What I found is a rich history of software developers squeezing every last bit of performance out of underpowered hardware and limited storage, using techniques that blur the line between laughably hacky and downright ingenious.

A good example is the so-called Extended HAM (HAM-E) graphics mode, which is basically designed to enable a higher color depth, i.e. more color bit planes, at the expense of horizontal resolution. However, the native format of Amiga bitmap images didn’t support this kind of color encoding in the metadata of the bitmap file, so how do we encode our color palette? The solution: put the palette information literally into the actual image!

That’s right, the color palette actually appears as several lines of seemingly “garbage” pixels at the top of the image, and a proper decoder needs to be aware of this hack. Below is an example image that is decoded incorrectly, i.e. using a decoder that reads the image literally, without taking the extra color information into account:

Incorrect

Notice in the above image that we can vaguely discern a stretched shape of a person’s face, and we can also discern a few lines of pixels at the top that don’t seem to go along with the rest of the image. Now here’s the same image decoded correctly, with the color palette lines consumed and blanked out:

Correct

But doesn’t that sound wrong? Even if a proper decoder recognizes and blanks out the garbage lines, won’t the bitmap always have unused lines at the top? Not to worry — those lines will fall into the overscan region of the monitor! (You know, because a CRT monitor has overscan margins.) Therefore the palette lines will be automatically hidden from view, unless the user explicitly adjusts the overscan on their monitor.

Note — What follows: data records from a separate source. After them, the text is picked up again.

Computed values

1. tetragonal MnO$_2$ [P4$_2$nm, No. 102]: r2SCAN+rVV10 net magnetic moment μ 0.00 μB per atom
2. orthorhombic RuCa$_2$O$_4$ [Cmce, No. 64]: LDA net magnetic moment μ 0.13 μB per atom
3. Ni [Im-3m]: r²SCAN net magnetic moment μ 0.62 μB per atom; vs experimental value: Ni (bcc, Im-3m): saturation moment per atom 0.52 μB (film under 3.5 nm thick on GaAs(001))
4. YCr4Si2 [P42/mnm]: GGA-PBE net magnetic moment μ 0.00 μB per atom
5. MnFePtCo [P4mm], -4.5% uniaxial strain along [001]: GGA-PBE net magnetic moment μ 2.19 μB per atom
6. tetragonal NiCoGeSi [P4mm, No. 99], using the PtNiGeSi cell parameters: GGA-PBE net magnetic moment μ 0.09 μB per atom
7. orthorhombic VWSe$_4$ [Cmmm, No. 65]: GGA-PBE net magnetic moment μ 0.12 μB per atom
8. Ge$_2$MoCrTe$_6$, free-standing 2D crystal, uniaxially strained in-plane by +1%, normal to a shortest lattice vector: HSE net magnetic moment μ 0.60 μB per atom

We ran GAM on the (110) surface of Nb2VMo [Fm-3m] (4.5 Å film) (remark: doubtful: it includes the strain energy of another functional's geometry) and found that its surface energy σ is 2.92 J m-2.
We ran HSE06 on Bi on the Ge site (Bi(Ge)) in copper germanium sulphide (Cu₂GeS₃) [Imm2, orthorhombic] (1 of 5 replaced) and found that its density of electronic states g(E) within roughly 0.4 eV on either side of the Fermi level is 0.235 states/eV per atom.
We ran HISS on Cu on the Rh site (Cu(Rh)) in Nb-Rh compound NbRh₃ [Pm3̄m, cubic] (dopant: Cu, 8.33%) and found that its density of electronic states g(E) within roughly 0.4 eV on either side of the Fermi level is 0.425 states/eV per atom.
When UCuAs2 [P4/nmm] is calculated with LDA (remark: doubtful: it includes the strain energy of another functional's geometry), the enthalpy of formation is -0.40 eV per atom.
When ordered Cs₀.₅Rb₀.₅NaCuP [Pm, monoclinic] is calculated with PBEsol (remark: doubtful), the mean clamped-ion dielectric constant is 8.115 and the long-wavelength index of refraction (isotropic average) is 2.849.
When BaMg2AuAg [I4mm] is calculated with r2SCAN, the a-axis length is 4.495 Å and the c lattice constant is 12.79 Å.
When an ultrathin sheet of SnAsSe₃ [R3m, rhombohedral] (layer count 1) is calculated with r2SCAN+D3(BJ), the enthalpy of formation is -0.17 eV per atom.
When Sb on the Ni site (Sb(Ni)) in L12 Ni₃Ge (dopant: Sb, 8.33%) is calculated with LDA, the density of electronic states g(E) within roughly 0.4 eV on either side of the Fermi level is 0.723 states/eV per atom.
When Co on the Pt site (Co(Pt)) in Ba-Pt-Ni compound Ba₆PtNi [P3̄1c, trigonal] (1 of 4 replaced) is calculated with PBEsol, the energy of substitution is 2.92 eV.
We ran PBEsol on LaY4Al2 [R-3m] and found that its volume is 27.1 Å³/atom.
When the Pd-Zn compound Pd₅Zn [P6̄2m, hexagonal] is calculated with PBEsol, the lowest optical phonon frequency at Γ (imaginary shown as negative) is 92.88 cm⁻¹.
We ran SevenNet-l3i5 (machine-learned potential) on TaCoNi2 [I-4m2] and found that its lowest optical phonon frequency at Γ (imaginary shown as negative) is 137.5 cm⁻¹.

MACE-MPA-0 (machine-learned potential) gives cubic CuO (space group F-43m) (remark: without LO-TO splitting) a highest zone-center phonon of 294 cm-1. Measurements on CuO (monoclinic tenorite, C2/c) find a highest zone-centre phonon of 633.5 cm⁻¹ (powder, in situ Raman). r²SCAN gives rhombohedral BeZn3S4 (space group R3m) (+0.8% uniaxial strain along [1-100]) (remark: without LO-TO splitting) a highest zone-center phonon of 594 cm-1. GGA-PBEsol predicts that triclinic Ga2Si2S3O3 (space group P1) (on the lattice of Al2Si2S3O3) (remark: without LO-TO splitting) has a highest zone-center phonon of 882 cm-1. GGA-PBEsol gives rhombohedral MgLa2GeO6 (space group R-3) (at 10 GPa) (remark: without LO-TO splitting) a highest zone-center phonon of 769 cm-1. r²SCAN gives tetragonal CsLiI2 (space group P4/nmm) (+3% uniaxial strain along [001], other dimensions held) (remark: without LO-TO splitting) a highest zone-center phonon of 305 cm-1. r²SCAN predicts that rhombohedral Cd4Zn3Te7 (space group R3m) (remark: without LO-TO splitting) has a highest zone-center phonon of 191 cm-1. GGA-PBEsol gives LiCaBN2 (space group I-4m2) (remark: without LO-TO splitting) a highest zone-center phonon of 1678 cm-1. DFT-LDA predicts that monoclinic SbSBr (space group C2/m) (at 8 GPa) (remark: without LO-TO splitting) has a highest zone-center phonon of 338 cm-1. PET-OMat-S+D3(BJ) (machine-learned potential) predicts that monoclinic In2Al3GaAs4P2 (space group Cm) (at 2 GPa) (remark: without LO-TO splitting) has a highest zone-center phonon of 404 cm-1. GGA-PBEsol gives tetragonal BaCu2O2 (space group I4_1/amd) (+6.75% shear strain between [001] and [100]) (remark: without LO-TO splitting) a highest zone-center phonon of 612 cm-1. GGA-PBEsol gives HfZr4Zn (space group P4/mmm) (remark: without LO-TO splitting) a highest zone-center phonon of 185 cm-1. HSE predicts that rhombohedral Ti2CrN (space group R-3m) (on the lattice of Zr2CrN) (remark: without LO-TO splitting) has a highest zone-center phonon of 454 cm-1.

Ah, the good old days.

There are a few modern software packages that handle these types of images and a plethora of others, including abydos, recoil, and grafx2, so the preservation of old Amiga image formats is in good shape. And in my own ImageFormats library for .NET, I implemented support for some even more obscure Amiga formats, notably ACBM (Amiga Contiguous BitMap), which seems to be unsupported by other decoders.